Skip to main content

PhD Seminar: Yuchen Wang

Nov 17, 2022 - 3:00 PM
to Nov 17, 2022 - 4:00 PM

Speaker: Yuchen Wang, PhD Candidate, Department of Statistics, Iowa State University

Title: Matching Methods for Reducing Data Imbalance

Abstract: Causal Inference allows researchers to draw cause-and-effect conclusions for experimental and observational data. However, when data arise in observational settings, causal inference becomes more complex requiring different assumptions and data analysis strategies to yield valid conclusions. In the absence of controlled and randomized treatment assignment, matching methods are often used to increase the similarity in the joint and marginal covariate distributions between a treated and an untreated sample to reduce the difference in the observed response of interest due to differences in covariates.

Many matching methods have been proposed such as Propensity Score Matching or matching based on the Mahalanobis distance. More recently, Coarsened Exact Matching (CEM), Iacus et al., 2012, has risen in popularity because of its guaranteed ability to reduce group imbalance and model dependence. We propose two novel improvements over existing methods, Clustered Propensity Score Matching and Optimized Coarsened Exact Matching. Clustered Propensity Score Matching begins with clustering individuals into clusters based on a set of available covariates. Treated and untreated individuals can then only be matched when they are members of the same cluster ensuring closeness not only in propensity sores but also in covariates.
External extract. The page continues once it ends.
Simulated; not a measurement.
{"formula": "La2Mg4FePt", "space_group": "Amm2", "property": "orbital make-up of the electronic states", "method": {"name": "r²SCAN, with Löwdin's projections of the states", "program": "our DFT code", "known_error": "In our tests on 61 crystals, our DFT code and VASP agreed within 0.05 eV on a centre and 1 point on a share nine times in ten, but another choice of orbitals often changes a share by 10 to 60% of itself, and typically moves a centre by 0.1 eV, or by 0.3 for an early metal's d and 0.7 for a metal's p."}, "notes": ["Our DFT code projects the states on free atoms' orbitals, made orthogonal by Löwdin's method, and our own script averages over energy, so counts and shares are approximate.", "A shell's centre is the mean energy of the middle 80% of its filled states, over all its element's atoms, and its marks are the means around their 10% and 90% points. Its count includes its share of the bonds, so a formally empty shell has one too.", "Energies are from the Fermi level, and states are counted down to −12 eV, or −17 for La 5d. A shell may have gaps between its marks, so its centre is a mean and needn't be a level. Weight in a distant band can pull a mark far out, and the centre too.", "Densities of states are of both spins, and are converged to about 5%, except beside narrow peaks and in dips. Those at the Fermi level are averaged over about 0.1 eV, so beside a steep edge they take in its tail.", "The rest of the states lies in shells that aren't named, such as most elements' outer s, or in no orbital, as between the atoms. Most metals' empty p shells aren't projected on, so their neighbours' counts and shares take in part of that weight.", "The d shell of La is wide enough to take in part of the neighbours' states, so its weight in the filled states and at the Fermi level can be too high.", "The f shell of La is empty in the free atom, so its count is mixed in from other states, and its weight in the filled states and at the Fermi level depends much on the projection.", "These states are calculated without spin–orbit coupling, which would split Pt 5d.", "The remaining notes are on the crystal's structure and ground state.", "r²SCAN puts the magnetic metals Cr, Fe and Co too low in energy beside many of their compounds, so one that has been made can seem unstable, most of all where that element is among its competing phases.", "r²SCAN can give a metal moments that are too large, or that the real one lacks, and can choose the wrong order."], "structure": {"cell": {"a": 8.415, "b": 4.346, "c": 10.342}, "sites": [["La", "2a", 0, 0, 0], ["La", "2b", 0.5, 0, 0.1139], ["Mg", "4c", 0.1963, 0, 0.7116], ["Mg", "4c", 0.3068, 0, 0.3982], ["Fe", "2a", 0, 0, 0.2765], ["Pt", "2b", 0.5, 0, 0.8281]], "relaxed_in": "r²SCAN", "starting_structure": "a calculated one from the Open Quantum Materials Database"}, "values": {"filled_shells": {"La 5d": {"electrons_per_atom": 2.8, "centre_eV": -1.8, "lower_mark_eV": -4.1, "upper_mark_eV": -0.3}, "La 4f": {"electrons_per_atom": 0.2, "centre_eV": -1.43, "lower_mark_eV": -3.6, "upper_mark_eV": -0.2}, "Fe 3d": {"electrons_per_atom": 6.8, "centre_eV": -2.34, "lower_mark_eV": -3.3, "upper_mark_eV": -0.5}, "Pt 5d": {"electrons_per_atom": 9.2, "centre_eV": -3.49, "lower_mark_eV": -4.1, "upper_mark_eV": -2.6}}, "states_at_the_fermi_level_per_eV_per_atom": 0.5, "mean_states_per_eV_per_atom_in_ranges_from_the_fermi_level": {"−1.5 to 0 eV": 0.68, "−0.3 to 0 eV": 0.59, "0 to 0.3 eV": 0.58, "0 to 1.5 eV": 0.72}, "shares_at_the_fermi_level_percent": {"La 5d": 41, "Fe 3d": 15, "La 4f": 5, "Pt 5d": 3, "the rest": 35}, "states_at_the_fermi_level_per_eV_per_atom_of_its_element": {"La 5d": 0.83, "La 4f": 0.099, "Fe 3d": 0.61, "Pt 5d": 0.12}}, "ground_state": {"method": "r²SCAN", "program": "our DFT code", "energy_above_hull_meV_per_atom": 115, "magnetic_order": "ferromagnetic"}, "notes_on_the_results": {"notes": ["Within 1.5 eV of the Fermi level the density of states, per eV and atom and averaged over about 0.1 eV, is highest (0.99) at +0.95 eV. Within 1.5 eV of the Fermi level it is lowest (0.44) at the lower end of that range."]}, "run_times": {"this_property": ["Our DFT code, r²SCAN single point with density of states (8 atoms, 405 k-points, 2,048-point k-mesh for the density of states, spin-polarised): 2.7 min on 16 vCPUs (Intel Xeon)."]}}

Optimized Coarsened Exact Matching, a re-weighted matching method, is guaranteed to improve balance upon dropping observations and is also applicable in high-dimensional settings when other commonly used matching methods such as CEM can fail.

In this talk, we introduce both methods and we assess the performance of each method compared to existing methods with respect to balance, model dependence, and the bias in the estimated average treatment effect using numerical studies and data examples.